Here, we report new HD 167971 X- (3.5 cm; 8.4 GHz) and C-band (6.0 cm; 5 GHz) observations with the Very Long Baseline Array (VLBA) obtained in 2016, complemented with archival VLBA data at the same frequencies from 2006. Section 2 presents our observations and data reduction. In Sect. 3 the analysis of the radio emission and our results are presented. Subsequently, in Sect. 4 we present the conclusions of our work.

2. Observations and data reduction

We performed VLBA observations of HD 167971 on August 13, 2016, at C-band and on August 14, 2016 at X-band. We used a sustained data-recording rate of 2 Gbit s−1 in two-bit sampling. Each frequency band was split into eight intermediate frequencies (IFs) of 32 MHz bandwidth each, for a total synthesized bandwidth of 256 MHz. Each IF was in turn split into 32 channels of 1.0 MHz bandwidth. The data were corrected for Earth-orientation and ionospheric effects. The source J1751+0939 was used as bandpass calibrator and, the observations were phase-referenced to the source J1818–1108. Since this phase calibrator is not compact, all the fringe-fitting solutions were corrected from its structure.

The data were correlated at the NRAO data processor using an averaging time of 2 s. We performed standard a-priori gain calibration using the measured gains and system temperatures of each antenna. This calibration, as well as the data inspection and editing, were done within the NRAO Astronomical Image Processing System (AIPS). No self-calibration was performed on the data since the peaks of emission were too faint. We also used AIPS to produce the images of both the reference source and target. Additionally, we analyzed archival VLBA observations performed on August 4, 2006, half the orbital period of the system earlier.

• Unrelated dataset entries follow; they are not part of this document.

ML estimates for known or invented materials (not simulated directly).

Within ML-r²SCAN+rVV10 with HSE06 band edges, Bi(0001) on La2O3(0001) (A-type sesquioxide structure) is found to have an E_c − E_F at the interface of 2.83 eV.

Cu(111) on top of PbWO4(001) was studied in ML-r²SCAN+rVV10 with HSE06 band edges, where its E_c − E_F at the interface equals 1.38 eV.

Within ML-r²SCAN+rVV10 with HSE06 band edges, Be(0001) on top of Sn-ended SrSnO3(010) is found to have an E_c − E_F at the interface of 0.48 eV.

Within ML-r²SCAN+rVV10 with HSE06 band edges, W(110) on top of InTaO4(−111) is found to have an E_c − E_F at the interface of 1.62 eV.

Re(0001) on Y2Si2O7(111) (thortveitite structure) was studied in ML-r²SCAN+rVV10 with HSE06 band edges, where its E_c − E_F at the interface equals 2.35 eV.

K(110) on top of HfSiO4(101) was studied in ML-r²SCAN+rVV10 with HSE06 band edges, where its E_c − E_F at the interface equals 2.32 eV.

NiAl(110) on top of ZnTiO3(0001) was studied in ML-r²SCAN+rVV10 with HSE06 band edges, where its E_c − E_F at the interface equals 1.32 eV.

Within ML-r²SCAN+rVV10 with HSE06 band edges, RuAl(110) on top of LaScO3(001) is found to have an E_c − E_F at the interface of 2.36 eV.

Within ML-r²SCAN+rVV10 with HSE06 band edges, Ru(0001) on Li3PO4(110) (lithiophosphate structure) is found to have an E_c − E_F at the interface of 4.56 eV.

CuPd(110) on CeO2(111) (fluorite structure) was studied in ML-r²SCAN+rVV10 with HSE06 band edges, where its E_c − E_F at the interface equals 0.86 eV.

Cu(111) on BaSO4(001) (baryte structure) was studied in ML-r²SCAN+rVV10 with HSE06 band edges, where its E_c − E_F at the interface equals 4.18 eV.

Within ML-r²SCAN+rVV10 with HSE06 band edges, Re(0001) on top of ZnO(11−20) is found to have an E_c − E_F at the interface of -0.01 eV.

Within ML-r²SCAN+rVV10 with HSE06 band edges, Fe(110) on top of ZnAl2O4(001) is found to have an E_c − E_F at the interface of 2.38 eV.

Cu(001) on top of BaO(110) was studied in ML-r²SCAN+rVV10 with HSE06 band edges, where its E_c − E_F at the interface equals 0.76 eV.

Within ML-r²SCAN+rVV10 with HSE06 band edges, RuAl(110) on Hf-ended SrHfO3(010) (orthorhombic perovskite structure) is found to have an E_c − E_F at the interface of 2.53 eV.

RuAl(110) on top of corundum-structured Ga2O3(0001) was studied in ML-r²SCAN+rVV10 with HSE06 band edges, where its E_c − E_F at the interface equals 1.34 eV.

Within ML-r²SCAN+rVV10 with HSE06 band edges, Ta(110) on SrHfO3(001) (orthorhombic perovskite structure) is found to have an E_c − E_F at the interface of 1.29 eV.

Within ML-r²SCAN+rVV10 with HSE06 band edges, Ni(001) on Ca-ended CaTiO3(010) (orthorhombic perovskite structure) is found to have an E_c − E_F at the interface of 0.99 eV.

Within ML-r²SCAN+rVV10 with HSE06 band edges, Ni(111) on top of 4H-structured SiC(10−10) is found to have an E_c − E_F at the interface of 1.76 eV.

CoAl(110) on top of α-silicon nitride-structured Si3N4(0001) was studied in ML-r²SCAN+rVV10 with HSE06 band edges, where its E_c − E_F at the interface equals 3.97 eV.

Co(0001) on top of HfGeO4(001) was studied in ML-r²SCAN+rVV10 with HSE06 band edges, where its E_c − E_F at the interface equals 2.08 eV.

Within ML-r²SCAN+rVV10 with HSE06 band edges, Pd(001) on top of YPO4(100) is found to have an E_c − E_F at the interface of 4.22 eV.

Ag(001) on LaPO4(001) (monazite structure) was studied in ML-r²SCAN+rVV10 with HSE06 band edges, where its E_c − E_F at the interface equals 3.07 eV.

Sn(100) on top of ZnAl2O4(001) was studied in ML-r²SCAN+rVV10 with HSE06 band edges, where its E_c − E_F at the interface equals 2.49 eV.

Na(110) on top of B2O3(01−11) was studied in ML-r²SCAN+rVV10 with HSE06 band edges, where its E_c − E_F at the interface equals 1.56 eV.

Al(001) on top of La-ended La2SiO5(010) was studied in ML-r²SCAN+rVV10 with HSE06 band edges, where its E_c − E_F at the interface equals 1.79 eV.

Within ML-r²SCAN+rVV10 with HSE06 band edges, Ta(110) on top of Sn-ended CaSnO3(010) is found to have an E_c − E_F at the interface of 0.64 eV.

Within ML-r²SCAN+rVV10 with HSE06 band edges, Au(111) on top of Li2CO3(001) is found to have an E_c − E_F at the interface of 4.66 eV.

Cu(111) on LiCl(001) (rock salt structure) was studied in ML-r²SCAN+rVV10 with HSE06 band edges, where its E_c − E_F at the interface equals 4.09 eV.

AgMg(110) on top of layered boron nitride-structured BN(0001) was studied in ML-r²SCAN+rVV10 with HSE06 band edges, where its E_c − E_F at the interface equals 2.83 eV.

Fe(110) on SrMoO4(001) (scheelite structure) was studied in ML-r²SCAN+rVV10 with HSE06 band edges, where its E_c − E_F at the interface equals 0.86 eV.

Within ML-r²SCAN+rVV10 with HSE06 band edges, CuZn(110) on top of ScN(001) is found to have an E_c − E_F at the interface of -0.10 eV.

Estimates from a network trained on simulations for real and hypothetical materials (not simulated directly)

When ZrNCl monolayer/Pb(100) is calculated with ML-r2SCAN+rVV10 with HSE06 band edges (remark: this method failed a lab check), the n-type SBH is 0.2 eV.
When the zirconium thorium sulfide ZrTh<sub>2</sub>S (Cmcm, orthorhombic) is calculated with ML-DFT-PBEsol, the incompressibility is 91 GPa.
When the (010) facet of cesium strontium cadmium antimonide Cs<sub>2</sub>SrCdSb<sub>2</sub> (Pmc2<sub>1</sub>, orthorhombic) (from the bulk band edges) is calculated with ML-DFT-HSE06, the VBM depth below vacuum is 1.9 eV.
When amorphous In<sub>0.51</sub>Sn<sub>0.33</sub>Si<sub>0.16</sub>O<sub>1.75</sub> is calculated with ML-r2SCAN+rVV10 (remark: a learned potential made the glass), the mass density ρ<sub>m</sub> is 6.1 g/cm³.
When the interface of Al<sub>x</sub>Ga<sub>1−x</sub>As (x = 0.6875) with In<sub>x</sub>Ga<sub>1−x</sub>As (x = 0.1875), coherently strained to (001)-oriented Si is calculated with ML-HSE06+SOC (remark: this method failed a lab check), the barrier height for holes going from Al<sub>0.6875</sub>Ga<sub>0.3125</sub>As to In<sub>0.1875</sub>Ga<sub>0.8125</sub>As is -0.5 eV.
When Cs2Se (P42/mnm) is calculated with ML-r2SCAN and HSE06, the electronic contribution to the dielectric constant is 3.5.
We ran ML-DFT-r2SCAN on the thallium calcium plutonium oxide Tl<sub>4</sub>CaPu<sub>3</sub>O<sub>12</sub> (Im-3m, cubic) and found that its ε(0) is 38.
We ran ML-r2SCAN with HSE06 band edges on F on O's site in Cs3Y(PO4)2 (P21) (remark: further charges may be stable) and found that its acceptor ionization energy (0/−1) is 4.3 eV.
We ran ML-DFT-r2SCAN on the (001) facet of strontium platinum silicide SrPt<sub>2</sub>Si (P4/mmm, tetragonal) and found that its E<sub>vac</sub> − E<sub>F</sub> is 1.7 eV.
When Sr<sub>4</sub>LaAl<sub>2</sub>Co<sub>2</sub>Ge<sub>4</sub>P<sub>2</sub> (P4mm, tetragonal) is calculated with ML-DFT-r2SCAN, the plasma frequency ω<sub>p</sub> is 2.6 eV.
We ran ML-r2SCAN with HSE06's shift on amorphous Ta<sub>0.84</sub>Zn<sub>0.16</sub>O<sub>x</sub> (remark: a learned potential made the glass; this method failed a lab check) and found that its estimated optical band gap (Tauc) is 4.7 eV.
When the point defect V<sub>Ga</sub> in sodium gallium selenide NaGaSe<sub>2</sub> (I-42d, tetragonal) is calculated with ML-DFT-HSE06 (remark: further charges may be stable), the ε(+1/0) − E<sub>v</sub> is 0.9 eV.
When ordered Mg<sub>0.8</sub>Cd<sub>0.2</sub>O (P2<sub>1</sub>/m, monoclinic) is calculated with ML-DFT-HSE06, the electronic contribution to the dielectric constant is 3.4.
We ran ML-r2SCAN+rVV10 with HSE06 band edges on the point defect Li<sub>Zn</sub> in HgZn<sub>4</sub>Te<sub>4</sub>Se (Imm2, orthorhombic) (Δμ at the growth limit of lowest defect ΔH<sub>f</sub>) (remark: further charges may be stable) and found that its formation energy (E<sub>F</sub> = E<sub>g</sub>/2) is 0.0 eV.
When amorphous Si93B7 oxynitride with 70% N is calculated with ML-r2SCAN+rVV10 (remark: a learned potential made the glass), the formation energy is -1.5 eV per atom.
We ran ML-DFT-HSE06 on the calcium cerium nitride CaCe<sub>4</sub>N<sub>6</sub> (C2/m, monoclinic) and found that its estimated energy band gap is 2.3 eV.
We ran ML-DFT-r2SCAN on the Ba-Ca-La-Ag compound BaCa<sub>36</sub>La<sub>2</sub>Ag<sub>15</sub> (Fmmm, orthorhombic) and found that its plasma frequency ω<sub>p</sub> is 2.1 eV.
We ran ML-r2SCAN+rVV10 on Tb<sub>6</sub>InSi<sub>2</sub>Se<sub>3</sub> (C2/m, monoclinic) and found that its plasma frequency ω<sub>p</sub> is 2.6 eV.
We ran ML-DFT-HSE06 on amblygonite (LiAl(PO<sub>4</sub>)F) and found that its estimated energy band gap is 8.4 eV.
We ran ML-DFT-r2SCAN on the (010) facet of Y-Mg-Cu-Pt compound YMg<sub>3</sub>Cu<sub>6</sub>Pt<sub>3</sub> (Immm, orthorhombic) and found that its E<sub>vac</sub> − E<sub>F</sub> is 3.9 eV.
When F-43m GaP(110) on Fm-3m PtIn<sub>2</sub>(110) is calculated with ML-r2SCAN+rVV10 (remark: this method failed a lab check), the interfacial work of separation is 1.3 J m⁻².
When the manganese platinum sulfide Mn<sub>2</sub>PtS<sub>6</sub> (P-62m, hexagonal) is calculated with ML-r2SCAN+rVV10, the estimated energy band gap is 0.5 eV.
When Sr<sub>2</sub>GdCu<sub>2</sub>ScO<sub>7</sub> (Ima2, orthorhombic) is calculated with ML-DFT-r2SCAN, the electron band mass is 1.0 m0.
When the (001) facet of vanadium indium silicide V<sub>2</sub>InSi (P2<sub>1</sub>/m, monoclinic) is calculated with ML-DFT-r2SCAN, the surface energy γ is 0.8 J m⁻².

Machine-learning estimates for known or invented materials:

[ML-r²SCAN with HSE06's shift] amorphous Se0.65Te0.15Sb0.14Ge0.06 (remark: a learned potential made the glass; this method failed a lab check): predicted Tauc band gap = 1.10 eV
[ML-r²SCAN with HSE06's shift] amorphous In5Te95 (remark: a learned potential made the glass; this method failed a lab check): predicted Tauc band gap = 0.50 eV
[ML-r²SCAN with HSE06's shift] amorphous Zr53Ti41La6 oxide (remark: a learned potential made the glass; this method failed a lab check): predicted Tauc band gap = 4.32 eV
[ML-r²SCAN with HSE06's shift] amorphous Si0.72Nb0.16Hf0.12Ox (remark: a learned potential made the glass; this method failed a lab check): predicted Tauc band gap = 4.86 eV
[ML-r²SCAN with HSE06's shift] amorphous silicon magnesium oxynitride (Si0.89Mg0.11O0.756N0.756) (remark: a learned potential made the glass; this method failed a lab check): predicted Tauc band gap = 5.14 eV
[ML-r²SCAN with HSE06's shift] amorphous Ge43Se35Te17S5 (remark: a learned potential made the glass; this method failed a lab check): predicted Tauc band gap = 0.82 eV
[ML-r²SCAN with HSE06's shift] amorphous TiHfOx (Ti:Hf = 75:25) (remark: a learned potential made the glass; this method failed a lab check): predicted Tauc band gap = 4.08 eV
[ML-r²SCAN with HSE06's shift] amorphous La41Hf34Al25 oxide (remark: a learned potential made the glass; this method failed a lab check): predicted Tauc band gap = 5.59 eV
[ML-r²SCAN with HSE06's shift] amorphous Se0.4As0.36Ge0.21Sb0.03 (remark: a learned potential made the glass; this method failed a lab check): predicted Tauc band gap = 1.14 eV
[ML-r²SCAN with HSE06's shift] amorphous Si0.42La0.4Hf0.18Ox (remark: a learned potential made the glass; this method failed a lab check): predicted Tauc band gap = 6.10 eV
[ML-r²SCAN with HSE06's shift] amorphous W80Si20 oxide (remark: a learned potential made the glass; this method failed a lab check): predicted Tauc band gap = 4.05 eV
[ML-r²SCAN with HSE06's shift] amorphous Hf75Zr19Ti6 oxide (remark: a learned potential made the glass; this method failed a lab check): predicted Tauc band gap = 4.61 eV
[ML-r²SCAN with HSE06's shift] amorphous Te0.58As0.25Ga0.09Ge0.08 (remark: a learned potential made the glass; this method failed a lab check): predicted Tauc band gap = 0.72 eV
[ML-r²SCAN with HSE06's shift] amorphous W0.55La0.45Ox (remark: a learned potential made the glass; this method failed a lab check): predicted Tauc band gap = 4.44 eV
[ML-r²SCAN with HSE06's shift] amorphous Si89Zr11 oxynitride with 67% N (remark: a learned potential made the glass; this method failed a lab check): predicted Tauc band gap = 3.69 eV
[ML-r²SCAN with HSE06's shift] amorphous S0.32Sb0.31Ge0.21Te0.16 (remark: a learned potential made the glass; this method failed a lab check): predicted Tauc band gap = 0.64 eV
[ML-r²SCAN with HSE06's shift] amorphous Si0.82Zr0.15B0.03Ox (remark: a learned potential made the glass; this method failed a lab check): predicted Tauc band gap = 6.13 eV
[ML-r²SCAN with HSE06's shift] amorphous Te0.47Si0.45As0.04Se0.04 (remark: a learned potential made the glass; this method failed a lab check): predicted Tauc band gap = 1.17 eV
[ML-r²SCAN with HSE06's shift] amorphous Hf0.72Ta0.18Nb0.1Ox (remark: a learned potential made the glass; this method failed a lab check): predicted Tauc band gap = 4.55 eV
[ML-r²SCAN with HSE06's shift] amorphous TiSiZrOx (Ti:Si:Zr = 58:36:6) (remark: a learned potential made the glass; this method failed a lab check): predicted Tauc band gap = 4.33 eV
[ML-r²SCAN with HSE06's shift] amorphous hafnium aluminum silicon oxynitride (Hf0.48Al0.34Si0.18O1.471N0.239) (remark: a learned potential made the glass; this method failed a lab check): predicted Tauc band gap = 4.65 eV
[ML-r²SCAN with HSE06's shift] amorphous Te0.88Fe0.12 (remark: a learned potential made the glass; this method failed a lab check): predicted Tauc band gap = 0.62 eV
[ML-r²SCAN with HSE06's shift] amorphous Al6S59Te35 (remark: a learned potential made the glass; this method failed a lab check): predicted Tauc band gap = 0.85 eV
[ML-r²SCAN with HSE06's shift] amorphous Bi0.61Ba0.39Ox (remark: a learned potential made the glass; this method failed a lab check): predicted Tauc band gap = 3.05 eV
[ML-r²SCAN with HSE06's shift] amorphous silicon zirconium oxynitride (Si0.97Zr0.03O0.898N0.735) (remark: a learned potential made the glass; this method failed a lab check): predicted Tauc band gap = 4.28 eV
[ML-r²SCAN with HSE06's shift] amorphous Ge43Zn31W16Sn10 oxide (remark: a learned potential made the glass; this method failed a lab check): predicted Tauc band gap = 4.04 eV
[ML-r²SCAN with HSE06's shift] amorphous Sb0.48Se0.38Ge0.14 (remark: a learned potential made the glass; this method failed a lab check): predicted Tauc band gap = 0.51 eV
[ML-r²SCAN with HSE06's shift] amorphous Ta0.35Hf0.32Bi0.19Ti0.14Ox (remark: a learned potential made the glass; this method failed a lab check): predicted Tauc band gap = 4.20 eV
[ML-r²SCAN with HSE06's shift] amorphous S0.48Sb0.39Te0.13 (remark: a learned potential made the glass; this method failed a lab check): predicted Tauc band gap = 1.33 eV
[ML-r²SCAN with HSE06's shift] amorphous Se0.39Sb0.33As0.28 (remark: a learned potential made the glass; this method failed a lab check): predicted Tauc band gap = 0.92 eV
[ML-r²SCAN with HSE06's shift] amorphous aluminum hafnium zirconium oxynitride (Al0.43Hf0.29Zr0.28O1.654N0.087) (remark: a learned potential made the glass; this method failed a lab check): predicted Tauc band gap = 4.72 eV
[ML-r²SCAN with HSE06's shift] amorphous silicon zirconium magnesium oxynitride (Si0.71Zr0.2Mg0.09O0.916N0.663) (remark: a learned potential made the glass; this method failed a lab check): predicted Tauc band gap = 3.89 eV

A total synthesized bandwidth of 32 MHz was used, hence rendering the observations of lower sensitivity than those of 2016. The same calibrator source was used, and the fringe-fitting solutions were also corrected for the calibrator structure. Figure 2 shows the images of both epochs that were recovered by applying natural weighting to the data. Table 1 displays the main characteristics of the reconstructed maps.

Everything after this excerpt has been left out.